Voids, stars

An hour east of Seoul, Byoung Soo Cho’s ‘Earth House’ explores notions of positive and negative space. The subterranean home was built in honour of Korean poet Yoon Dong-joo, who was arrested as an ‘intellectual criminal’ during the Japanese occupation. Yoon’s death while imprisoned lent poignance to his posthumously published collection of poems ‘The Heavens, the Wind, the Stars & Poetry’.

The Earth House balances solid and void

A reading of Yoon's work within the open courtyard
The house is a subtle celebration of nature.  An open courtyard of equivalent volume to the six small, enclosed rooms receives the sky and balances the whole.  Rammed earth floors and interior walls make use of the soil displaced by excavation.  Slices of a pine tree cut down during construction are embedded in the courtyard’s concrete walls. 
Earth, sky...
Cho has described the house as a place for self-reflection and stargazing. The comment put me in mind of Murakami’s ‘The Wind Up Bird Chronicle’, a novel that meditates partially on Japan’s role in WWII and the nation’s suppression of painful wartime memories.  The main protagonist climbs into a disused well and experiences sanctuary, confusion, estrangement and ‘time undivided and unmeasured’.  More vividly for me, sitting at the bottom of the well he discovers how clearly he can see the stars – even during daylight.   

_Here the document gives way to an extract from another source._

Va<sub>N</sub>-Ge<sub>Si</sub> in beta-Si<sub>3</sub>N<sub>4</sub> (P6<sub>3</sub>/m) (3-coordinate N site, mean N–Si bond length 1.73 Å, spin-only moments 0 μB (charge +3) and 1 μB (charge +2)) was studied in r2SCAN (remark: one charge is never the lowest (negative U); one charge would lose its carrier to a band; such values missed their lab check), where its relaxation energy (charge +2, from the geometry of charge +3) equals 2.25 eV. Within r2SCAN, a Va<sub>Si</sub> center in zincblende SiGe (ordered-alloy cell, N↑ − N↓ equivalent to 3 μB with defect charge -1 and 2 μB with defect charge -2) (remark: the spin is unsure; such values missed their lab check) is found to have a relaxation energy (charge -1, from the geometry of charge -2) of 0.13 eV, a Huang Rhys factor (charge -1, from the geometry of charge -2) of 10, an effective phonon energy (charge -1, along the -1/-2 configuration coordinate) of 13 meV, a relaxation energy (charge -2, from the geometry of charge -1) of 0.09 eV, a Huang Rhys factor (charge -2, from the geometry of charge -1) of 7.7 and an effective phonon energy (charge -2, along the -1/-2 configuration coordinate) of 11 meV. Within DD-r2SCAN, a Cr<sub>Ga</sub> center in InGaZnO<sub>4</sub> (P2/m) (cation-ordered structure, total magnetic moment 2 μB for q = +1 and 3 μB for q = 0) (remark: such values missed their lab check) is found to have a relaxation energy (charge +1, from the geometry of charge 0) of 1.39 eV, a Huang Rhys factor (charge +1, from the geometry of charge 0) of 36, an effective phonon energy (charge +1, along the +1/0 configuration coordinate) of 35 meV, a relaxation energy (charge 0, from the geometry of charge +1) of 1.48 eV, a Huang Rhys factor (charge 0, from the geometry of charge +1) of 41 and an effective phonon energy (charge 0, along the +1/0 configuration coordinate) of 33 meV. A Tc<sub>i</sub> center in diamond cubic Si (spin magnetic moments of 1 and 2 μB in charge states 0 and -1, respectively) was studied in DD-r2SCAN (remark: such values missed their lab check), where its relaxation energy (charge 0, from the geometry of charge -1) equals 0.02 eV, its Huang Rhys factor (charge 0, from the geometry of charge -1) equals 0.59, its effective phonon energy (charge 0, along the 0/-1 configuration coordinate) equals 29 meV, its relaxation energy (charge -1, from the geometry of charge 0) equals 0.02 eV, its Huang Rhys factor (charge -1, from the geometry of charge 0) equals 0.58 and its effective phonon energy (charge -1, along the 0/-1 configuration coordinate) equals 29 meV. Within DD-r2SCAN, N<sub>i</sub>-H<sub>i</sub> in monoclinic HfO<sub>2</sub> (M<sub>tot</sub> = 1 μ_B at q = -1, M<sub>tot</sub> = 0 μ_B at q = -2, metastable state at q = -2) (remark: one charge is never the lowest (negative U); the same atoms are lower as another defect; such values missed their lab check) is found to have a relaxation energy (charge -1, from the geometry of charge -2) of 1.62 eV, a Huang Rhys factor (charge -1, from the geometry of charge -2) of 49, an effective phonon energy (charge -1, along the -1/-2 configuration coordinate) of 29 meV, a relaxation energy (charge -2, from the geometry of charge -1) of 1.77 eV, a Huang Rhys factor (charge -2, from the geometry of charge -1) of 56 and an effective phonon energy (charge -2, along the -1/-2 configuration coordinate) of 29 meV. A Mo<sub>Si</sub> center in 4H-SiC (P6<sub>3</sub>mc) (at a cubic (k) Si lattice site, total spin moment 1 μB in the +1 charge state and 2 μB in the 0 charge state) was studied in HSE06 (remark: such values missed their lab check), where its relaxation energy (charge +1, from the geometry of charge 0) equals 0.34 eV, its Huang Rhys factor (charge +1, from the geometry of charge 0) equals 4.1, its effective phonon energy (charge +1, along the +1/0 configuration coordinate) equals 73 meV, its relaxation energy (charge 0, from the geometry of charge +1) equals 0.33 eV, its Huang Rhys factor (charge 0, from the geometry of charge +1) equals 4.1 and its effective phonon energy (charge 0, along the +1/0 configuration coordinate) equals 72 meV. Within r2SCAN, interstitial Ni in wurtzite GaN (P63mc) (net spin 2 μB at charge +2 and 1 μB at charge +1) (remark: such values missed their lab check) is found to have a relaxation energy (charge +2, from the geometry of charge +1) of 1.01 eV and a relaxation energy (charge +1, from the geometry of charge +2) of 0.92 eV. Interstitial Si in α-quartz SiO2 (P3221) (net spin 0 μB at charge +2 and 1 μB at charge +1, in a metastable form at charge +2) was studied in HSE06 (remark: such values missed their lab check), where its relaxation energy (charge +2, from the geometry of charge +1) equals 2.39 eV and its relaxation energy (charge +1, from the geometry of charge +2) equals 2.49 eV. Within HISS, a Ru<sub>Ga</sub> center in zincblende GaAs (spin magnetic moments of 1 and 2 μB in charge states 0 and -1, respectively) (remark: the spin is unsure; such values missed their lab check) is found to have a relaxation energy (charge 0, from the geometry of charge -1) of 0.20 eV, a Huang Rhys factor (charge 0, from the geometry of charge -1) of 13, an effective phonon energy (charge 0, along the 0/-1 configuration coordinate) of 14 meV, a relaxation energy (charge -1, from the geometry of charge 0) of 0.19 eV, a Huang Rhys factor (charge -1, from the geometry of charge 0) of 13 and an effective phonon energy (charge -1, along the 0/-1 configuration coordinate) of 14 meV. Within HSE06, a Ni<sub>C</sub> center in diamond (C) (spin magnetic moments of 0 and 1 μB in charge states +2 and +1, respectively) (remark: such values missed their lab check) is found to have a relaxation energy (charge +2, from the geometry of charge +1) of 0.25 eV, a Huang Rhys factor (charge +2, from the geometry of charge +1) of 5.6, an effective phonon energy (charge +2, along the +2/+1 configuration coordinate) of 44 meV, a relaxation energy (charge +1, from the geometry of charge +2) of 0.24 eV, a Huang Rhys factor (charge +1, from the geometry of charge +2) of 5.4 and an effective phonon energy (charge +1, along the +2/+1 configuration coordinate) of 44 meV. An Au<sub>i</sub> center in alpha-Al<sub>2</sub>O<sub>3</sub> (R-3c) (spin magnetic moments of 1 and 0 μB in charge states 0 and -1, respectively) was studied in HSE06 (remark: one charge is never the lowest (negative U); such values missed their lab check), where its relaxation energy (charge 0, from the geometry of charge -1) equals 1.70 eV and its relaxation energy (charge -1, from the geometry of charge 0) equals 1.46 eV. Within HISS, a Si<sub>Zr</sub> center in monoclinic ZrO<sub>2</sub> (P2<sub>1</sub>/c) (M<sub>tot</sub> = 1 μ_B at q = +1, M<sub>tot</sub> = 0 μ_B at q = 0, metastable state at q = 0) (remark: it has rearranged away from the named sites; such values missed their lab check) is found to have a relaxation energy (charge +1, from the geometry of charge 0) of 1.57 eV, a Huang Rhys factor (charge +1, from the geometry of charge 0) of 39, an effective phonon energy (charge +1, along the +1/0 configuration coordinate) of 36 meV, a relaxation energy (charge 0, from the geometry of charge +1) of 1.64 eV, a Huang Rhys factor (charge 0, from the geometry of charge +1) of 38 and an effective phonon energy (charge 0, along the +1/0 configuration coordinate) of 40 meV.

A place to watch the stars...


Maps (briefly)

A hand drawn map of the world marked the starting point of my research project – an immediate way of identifying a nascent theme from recent travels.

For me, maps as a means of representing ideas beyond geographic delineation are endlessly diverting and so, briefly, some relevant and recently discovered* cartographic representations: 

POLITICAL AMBITION: 'Outline of (the) Post-War New World Map' 1942 created by Maurice Gomberg*
Created at the time of the US’s entry into the Second World War, Maurice Gomberg’s map envisages the victorious Allies as leaders of global factions.  The USA, USSR and British Commonwealth are appointed as the dominant powers. Korea is subsumed as part of the United Republics of China, (a federation including all parts of present-day China, Korea, Thailand and the former French colony of Indochina).  Japan has been ‘quarantined’ along with the fellow axis states of Germany and Italy, in anticipation of eventual readmission into the family of nations that make up the New World Order.

PHOTOGRAPHIC DEDUCTION: The palpable economic disparity
                                                   between North & South Korea* 
South Korea’s economic assent, achieved in opposition to the Communist North is immediately tangible in the night-time satellite image above.  The massive conurbation of Seoul is an exploding star beneath the border.
Above the contentious 38th parallel, only the capital Pyongyang is distinguishable as a solitary speck of light.

GRAPHIC SYMBOLISM: Korea as a tiger*
I’m unsure about the origins of this image whereby geographic boundaries have been appropriated to the promote idea of a strong, powerful (and united) nation.  Apparently, in some Japanese maps from the colonial era Korea was depicted as a rabbit.  Though I have yet to see one myself, I imagine it might look something like this...

*Courtesy of strangemaps


Let's begin...

Recent travels, both independently and as part of my formal education in architecture have encouraged me to consider the related issues of empire, colony and what comes after.

The Free Unit presents the unique opportunity to bring the topic into focus and to critically discuss and analyse the question of national identity, specifically in countries that have been subject to foreign imperialism in the 20th century.  In this context the ideals of a nation may still be formative or subject to competing symbols and allegiances.

Korea was annexed as a colony of the Empire of Japan in 1910 and occupied until 1945.  I propose to conduct research in Seoul that will consider the role of urban development in defining post-colonial national identity.  In comparison with colonies of European Empires, the Japanese occupation was relatively short - I aim to determine it’s scale of influence on the built environment and subsequent architectural language.  I am interested in identifying traces from the period of occupation and uncovering the friction between what is retained and what is removed*. 

Capital cities act as a focal point from which a determined identity disseminates.  The term ‘capital’ takes on a dual meaning when considering Seoul, a global city and bastion of Capitalism in the Far East.  This positioning is manifest in the high speed, high rise development of the city, defined in opposition to the Communist North Korea.  The city has played a role in national, financial and ideological empires.    

I propose investigation at a variety of scales. Public spaces, monuments and administrative buildings play a key role as reference points of a shared identity as interpreted by government. But how much Seoul’s new architectural language has been directed at the human scale by it’s inhabitants; both deliberately or even by accident?